Q2. Interpret the correlation plots from Q1. and so provide an explanation for what the data tells us about the relationships between concentric impulse and relative peak power with body weight. [4 marks]

Put your answer here…….

Q3. PRINCIPAL COMPONENTS ANALYSIS
Create a PCA plot for the CMJ data. On your plot indicate the row-number of each participant.
(NOTE: The jumper mass is not a jump variable and should be removed from the dataset before performing the PCA.) [6 marks]

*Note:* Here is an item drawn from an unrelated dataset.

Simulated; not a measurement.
{"formula": "C2H5KN3O4PS", "space_group": "P-1", "property": "effective masses", "method": {"name": "r²SCAN+rVV10 without spin–orbit coupling or phonons, as the bare bands' conductivity masses, averaged over each edge's carriers at 300 K", "program": "The DFT code and BoltzTraP2 26.3.1"}, "notes": ["A carrier's mass is the harmonic mean over directions.", "The distance to the next band is the least at one k-point, among the states within 0.1 eV of the edge.", "A density-of-states mass gives the effective density of states at 300 K, and can lie under the conductivity mass where a band isn't parabolic.", "Values are capped at 50 mₑ. A heavier mass is only rough, and the interpolation's noise can make it far too light.", "Coordinates of k are in the reciprocal axes of the conventional cell.", "The remaining notes are on the crystal's structure and ground state.", "The gap in r²SCAN+rVV10 is typically 20 to 30% too narrow, by our tests."], "caution": "Some of these results are doubtful; see the notes after them.", "structure": {"cell": {"a": 5.978, "b": 6.793, "c": 10.458, "alpha": 87.25, "beta": 78, "gamma": 77.06}, "sites": [["K", "2i", 0.0198, 0.1759, 0.1774], ["C", "2i", 0.2878, 0.498, 0.3558], ["C", "2i", 0.3309, 0.7847, 0.4787], ["P", "2i", 0.4289, 0.2651, 0.769], ["O", "2i", 0.19, 0.355, 0.3599], ["O", "2i", 0.259, 0.8829, 0.5814], ["O", "2i", 0.3878, 0.7945, 0.9157], ["O", "2i", 0.4078, 0.8861, 0.1632], ["N", "2i", 0.2163, 0.6408, 0.4538], ["N", "2i", 0.4698, 0.5202, 0.2588], ["N", "2i", 0.4767, 0.1942, 0.6109], ["H", "2i", 0.067, 0.6329, 0.5226], ["H", "2i", 0.3845, 0.8009, 0.0094], ["H", "2i", 0.3932, 0.0842, 0.5918], ["H", "2i", 0.4568, 0.9093, 0.8811], ["H", "2i", 0.4846, 0.5895, 0.8133], ["S", "2i", 0.0966, 0.3173, 0.8498]], "relaxed_in": "r²SCAN+rVV10", "starting_structure": "a calculated one from the Materials Project"}, "values": {"electron_mass_mₑ": 4.8, "electron_masses_by_direction_mₑ": {"at 12° from b": 2.1, "at 13° from [1−11]": 11, "at 25° from the normal to the bc plane": 16}, "electron_density_of_states_mass_mₑ": 5.5, "effective_density_of_conduction_states_at_300_K_per_cm3": 3.3e+20, "conduction_bottom_at": "zone-boundary point k = (0.5, 0, 0.5)", "distance_to_the_next_conduction_band_eV": 0.34, "hole_mass_mₑ": 27, "hole_masses_by_direction_mₑ": {"at 26° from the normal to the bc plane": 16, "at 3° from [101]": 29, "at 3° from the normal to the ac plane": "over 50"}, "hole_density_of_states_mass_mₑ": 17, "effective_density_of_valence_states_at_300_K_per_cm3": 1.7e+21, "valence_top_at": "near k = (0.12, −0.03, 0.21)", "distance_to_the_next_valence_band_eV": 0.0}, "ground_state": {"method": "r²SCAN+rVV10", "program": "dft", "energy_above_hull_meV_per_atom": 83, "magnetic_order": "none"}, "notes_on_the_results": {"notes": ["Holes, whose edge lies at a point near k = (0.12, −0.03, 0.21): 16.0 mₑ at 26° from the normal to the bc plane, 28.8 at 3° from [101] and 82 at 3° from the normal to the ac plane, with a harmonic mean of 27.4. Their density-of-states mass, with all bands and valleys, is 16.6 mₑ. At the edge's own wavevector, the next band lies 0.07 eV lower. Among the states within 0.1 eV of the edge, that vertical distance falls to zero."], "on_the_method": {"known_error": "We have no test on bands as narrow as its electrons' and holes', whose masses depend strongly on the functional, and whose real carriers often hop as small polarons."}}, "run_times": {"this_property": ["r²SCAN+rVV10 single point with band energies, 5 runs (34 atoms, 30 k-points): from 9 s (bands at 1 k-point) to 50 s (bands at 320 k-points) on 16 vCPUs (AMD EPYC), summing to 2.7 min.", "BoltzTraP2, band interpolation and Boltzmann transport (34 atoms, 5 bands, 334 irreducible k-points): 4 s on 4 vCPUs (AMD EPYC).", "Together these used 43 vCPU-minutes."]}}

What % of the variance is explained by the PCA 1 and PCA 2 axes? [2 marks]

Q4. OUTLIERS
Participants 83, 87 & 107 are outliers. For each of these indicate the single most influential jump variable that makes them different to the rest of the cohort. [3 marks]

Q5. STATISTICS
For participant 107 calculate the probability that their jump height is NOT statistically different to the rest of the cohort.
MAKE SURE TO DETAIL ANY ASSUMPTIONS MADE AND JUSTIFY YOUR ANSWER. [3 marks]



PART B - QUESTIONS ON COURSE CONTENT

Make sure to show all workings in your answers (do not just quote a number).

Q6. DATA REGRESSION
In a data regression when the sum of squared residuals (SSR) equals the total sum of square errors (SST), this indicates that the y-variable has no dependence upon the x-variable.
Explain why this is so….[4 marks]

Q7. TIME-SERIES DATA
During a running stride the foot-strike phase lasts for 150-300 ms. What is the minimum sensor data-acquisition frequency required to capture accurate data for the foot-strike duration? [4 marks]

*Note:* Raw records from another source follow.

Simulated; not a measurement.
{"formula": "CaLa2Pt9", "space_group": "R-3m", "property": "electric field gradients and quadrupole couplings", "method": {"name": "r²SCAN", "program": "our DFT code", "known_error": "In our tests on 74 crystals, 83 quadrupole couplings of various elements lay typically 10% from the measured ones, and within 25% four times in five, though small ones can be far off."}, "notes": ["The gradients are for atoms at rest. Vzz is the tensor's principal value of largest size. A coupling is the size of eQVzz/h, for the isotope's tabulated quadrupole moment Q (Stone, IAEA, INDC(NDS)-0833, 2021). A site's number counts its element's sites in the structure's order. The gradients are calculated with harder PAW data than usual, which can change the gradients at elements other than Pt by about a tenth.", "Spin–orbit coupling is left out, which can move the gradients at and beside Pt. In our tests it moved some heavy elements' by next to nothing, and Bi's in Bi₂Se₃ by over half."], "caution": "Some of these results are doubtful; see the notes after them.", "structure": {"cell": {"a": 5.444, "c": 26.817}, "sites": [["Ca", "3a", 0, 0, 0], ["La", "6c", 0, 0, 0.1379], ["Pt", "3b", 0, 0, 0.5], ["Pt", "6c", 0, 0, 0.3324], ["Pt", "18h", 0.1651, 0.8349, 0.25]], "relaxed_in": "r²SCAN", "starting_structure": "a calculated one from the Alexandria database"}, "values": {"sites": {"Ca": {"Vzz_1e21_V_per_m2": 4.13, "asymmetry": 0.0, "isotope": "43Ca", "quadrupole_coupling_size_MHz": 4.08, "highest_NQR_line_MHz": 0.874}, "La": {"Vzz_1e21_V_per_m2": 1.51, "asymmetry": 0.0, "isotope": "139La", "quadrupole_coupling_size_MHz": 7.53, "highest_NQR_line_MHz": 1.61}}}, "ground_state": {"method": "r²SCAN", "program": "our DFT code", "energy_above_hull_meV_per_atom": 55, "magnetic_order": "none"}, "notes_on_the_results": {"notes": ["By Löwdin's projections, Pt1's d orbitals hold 8.96 electrons, and dxy + dx²−y² − (dxz + dyz)/2 − dz² is +0.14, with z along the axis of Vzz; Pt2's d orbitals hold 9.08 electrons, and dxy + dx²−y² − (dxz + dyz)/2 − dz² is +0.25, with z along the axis of Vzz; Pt3's d orbitals hold 8.96 electrons, and dxy + dx²−y² − (dxz + dyz)/2 − dz² is +0.11, with z along the axis of Vzz. These counts move charge from anions to cations, so they compare only between sites with like neighbours, and to about 0.03 electron. A positive imbalance makes Vzz more positive, but uneven p orbitals, which aren't counted, often outweigh it.", "The gradient at Pt1, Pt2 and Pt3 is what is left of large parts that cancel. In our repeats of gradients over 0.3 × 10²¹ V/m² that passed our other checks, our DFT code's and VASP's sizes differed by over a quarter at 3 of 36 sites of Pd and 12 of 55 of Pt.", "At Ca and La, a coarser mesh of k-points may change the gradient by up to a quarter, or by 0.04 × 10²¹ V/m² where it is small."]}, "run_times": {"this_property": ["Our DFT code, r²SCAN single point with electric field gradients (12 atoms, 864 k-points, 800 eV cutoff): 51 s on 16 vCPUs (Intel Xeon).", "Our DFT code, r²SCAN single point with electric field gradients (12 atoms, 500 k-points, 800 eV cutoff): 3.4 min on 4 vCPUs (Intel Xeon).", "Our DFT code, r²SCAN single point (12 atoms, 500 k-points): 70 s on 4 vCPUs (Intel Xeon).", "Together these used 32 vCPU-minutes."]}}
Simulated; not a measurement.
{"formula": "TaMo2O8", "space_group": "Cm", "property": "band gap", "method": {"name": "HSE06, without phonons or spin–orbit coupling", "program": "dft", "known_error": "In our one test on a magnet of a 4d or 5d metal HSE06's gap was about 2 eV wider than the measured one, and in 44 magnetic insulators of 3d metals it missed by 0.7 eV on average."}, "notes": ["Whether the gap is direct is judged in the zone of the magnetic cell, which is twice as large as the crystal's primitive cell and folds its bands.", "Spin–orbit coupling, which is left out, may change this gap.", "An atomic sphere holds only a third to three quarters of a 4d or 5d ion's spin.", "The remaining notes are on the crystal's structure and ground state.", "The gap in r²SCAN+U may be too narrow, but a U on Mo or W can also open a gap in a crystal that is really a metal.", "r²SCAN+U can choose the wrong magnetic order, or give one to a crystal that really has none.", "A U can give moments to a compound with one d electron that really has none, as it does the metal SrVO₃, and VO₂, whose ions really pair."], "caution": "Some of these results are doubtful; see the notes after them.", "structure": {"cell": {"a": 9.422, "b": 5.897, "c": 6.394, "beta": 96.23}, "sites": [["Ta", "2a", 0, 0, 0], ["Mo", "2a", 0.3616, 0, 0.3067], ["Mo", "2a", 0.6281, 0, 0.7107], ["O", "2a", 0.175, 0, 0.2405], ["O", "2a", 0.4055, 0, 0.5824], ["O", "2a", 0.6747, 0, 0.4629], ["O", "2a", 0.8196, 0, 0.8571], ["O", "4b", 0.0837, 0.2287, 0.8494], ["O", "4b", 0.4308, 0.2475, 0.1986]], "relaxed_in": "r²SCAN+U (U = 2.7 eV on Mo)", "starting_structure": "a calculated one from the Alexandria database"}, "values": {"band_gap_eV": 1.88, "gap_type": "indirect", "least_direct_gap_eV": 2.03, "band_gap_with_spin_orbit_eV": null, "sizes_of_the_largest_moments_within_atomic_spheres_μB": {"Mo": 0.38}}, "ground_state": {"method": "r²SCAN+U", "program": "dft", "energy_above_hull_meV_per_atom": 44, "band_gap_eV": 1.67, "band_gap_with_spin_orbit_eV": 1.66, "magnetic_order": "antiferromagnetic"}, "notes_on_the_results": {"notes": ["HSE06 can hold up moments and open a false gap in a compound of a 4d or 5d metal that is really a metal, as many ruthenates and molybdates are.", "HSE06 with spin–orbit coupling isn't set up here for magnets. The change that the coupling makes in r²SCAN+U would leave a gap of 1.87 eV, but what it does to this partly filled shell there needn't hold in HSE06."]}, "run_times": {"this_property": ["HSE06 single point with band energies, 2 runs (22 atoms, 24 k-points, bands at 4 k-points, spin-polarised): 3.4 to 4.8 min each on 16 vCPUs (AMD EPYC).", "PBEsol+U single point, 2 runs (22 atoms, 8 k-points, spin-polarised): 23 to 32 s each on 4 vCPUs (Intel Xeon).", "PBEsol+U search for the lowest filling of the orbitals (22 atoms, 8 k-points, spin-polarised, light settings): 19 s on 4 vCPUs (AMD EPYC).", "Together these used 2.3 vCPU-hours."]}}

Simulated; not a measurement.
{"formula": "Ce2Ni3CuSi4", "space_group": "P-4m2", "property": "magnetic ground state among collinear orders", "method": {"name": "r²SCAN", "program": "our DFT code", "known_error": "On compounds of Ce, Yb and the actinides in our tests, it told rightly whether a magnet has a net moment or is an antiferromagnet in 29 of 41, and gave moments to 30 of 43 that have no magnetic order. Its competing phases and elements may have used any of our builds. Put on one zero, their energies agreed within 0.13 meV per atom in nine of ten, but about one magnetic run in fifty ended in another state."}, "notes": ["The moments are spins alone, and a site's is that within a sphere whose radius is about 0.4 of its atom's shortest bond.", "r²SCAN leaves the 4f electron of trivalent Ce at the Fermi level, which can make an insulator a metal. A partly filled 4f shell has several states in r²SCAN, and a calculation can end in one that is up to 0.1 eV per atom above the lowest.", "The moment on Ce is the spin alone, without the orbital moment, which opposes the spin and is usually larger."], "caution": "Some of these results are doubtful; see the notes after them.", "values": {"magnetic_order": "antiferromagnetic", "kind_of_order_is_decided_in_this_method": true, "net_moment_μB_per_formula_unit": 0.0, "site_moments_μB": {"Ce": [0.54, -0.54]}, "list_of_orders": [{"order": "the ground state's order (spins opposed in all of the Ce–Ce pairs at 4.01 Å, half at 5.52 Å and half at 5.55 Å)", "energy_meV_per_magnetic_atom": -3.6}, {"order": "no moments", "energy_meV_per_magnetic_atom": 0}]}, "structure": {"cell": {"a": 4.03, "c": 9.502}, "sites": [["Ce", "2g", 0, 0.5, 0.2518], ["Ni", "1a", 0, 0, 0], ["Ni", "2g", 0, 0.5, 0.6214], ["Cu", "1b", 0.5, 0.5, 0], ["Si", "1c", 0.5, 0.5, 0.5], ["Si", "1d", 0, 0, 0.5], ["Si", "2g", 0, 0.5, 0.8679]], "relaxed_in": "r²SCAN", "starting_structure": "a calculated one from the Alexandria database"}, "ground_state": {"method": "r²SCAN", "program": "our DFT code", "energy_above_hull_meV_per_atom": 3}, "repeats": [{"of": "relaxation and ground state", "report": ["VASP relaxed Ce₂Ni₃CuSi₄ again in r²SCAN, from our DFT code's structure and magnetic order, with VASP's own PAW files and energies of the elements. Our DFT code's values are in brackets.", "It has space group P-4m2, with a = 4.036 Å (4.030 Å), c = 9.498 Å (9.502 Å), and no atom shifted by more than 0.004 Å within the cell.", "Formation energy: −0.771 eV per atom (−0.771).", "Volume: 15.47 Å³ per atom (15.43).", "Gap: 0.00 eV (0.00).", "Largest site moment: 0.60 μB (0.54).", "The repeat ended in the magnetic order that it was started in.", "The repeat started only from the ground state's magnetic order, so it doesn't test which order is lowest."], "run_times": {"this_calculation": ["The learned potential PET-OMat, finite-difference Hessian to precondition DFT's relaxation (20 atoms): 8 s on 4 vCPUs (AMD EPYC).", "VASP, r²SCAN relaxation (20 atoms, 288 k-points, spin-polarised, 5 steps): 5.2 h on 32 vCPUs (AMD EPYC).", "VASP, r²SCAN single point with band energies (20 atoms, 288 k-points, bands at 107 k-points, spin-polarised): 6.7 h on 32 vCPUs (AMD EPYC).", "Together these used 381 vCPU-hours."]}}], "notes_on_the_results": {"notes": ["By their coarse meshes of k-points, the list's energies can be several meV off.", "Spins are opposed in all of the Ce–Ce pairs at 4.03 Å and in half at 5.51 Å. The spins form alternating (110) layers, 2.8 Å apart. Only some starts reach its moments, and DFT often gives such a metal moments that the real one lacks, so this one's may not be real.", "This is the lowest state found from ten collinear starts. The list's distances and energies, per Ce, are from rougher runs with fewer k-points, on the structure relaxed from parallel spins. With the two compared states relaxed and with the full k-points, this state lies 5.5 meV per Ce below the state without moments."]}}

Q8. MULTIVARIATE TECHNIQUES
Why is the loss of data variance when performing PCA an issue? [4 marks]

Q9. MACHINE LEARNING
In a drug-screening test, 1,000 athletes are tested for a banned substance. The true-positive rate of the test is 0.95. Assume that in a random sample the average percentage of athletes taking the banned substance is 1%.
Athlete X tests positive, what is the probability that they have actually used the banned substance? [4 marks]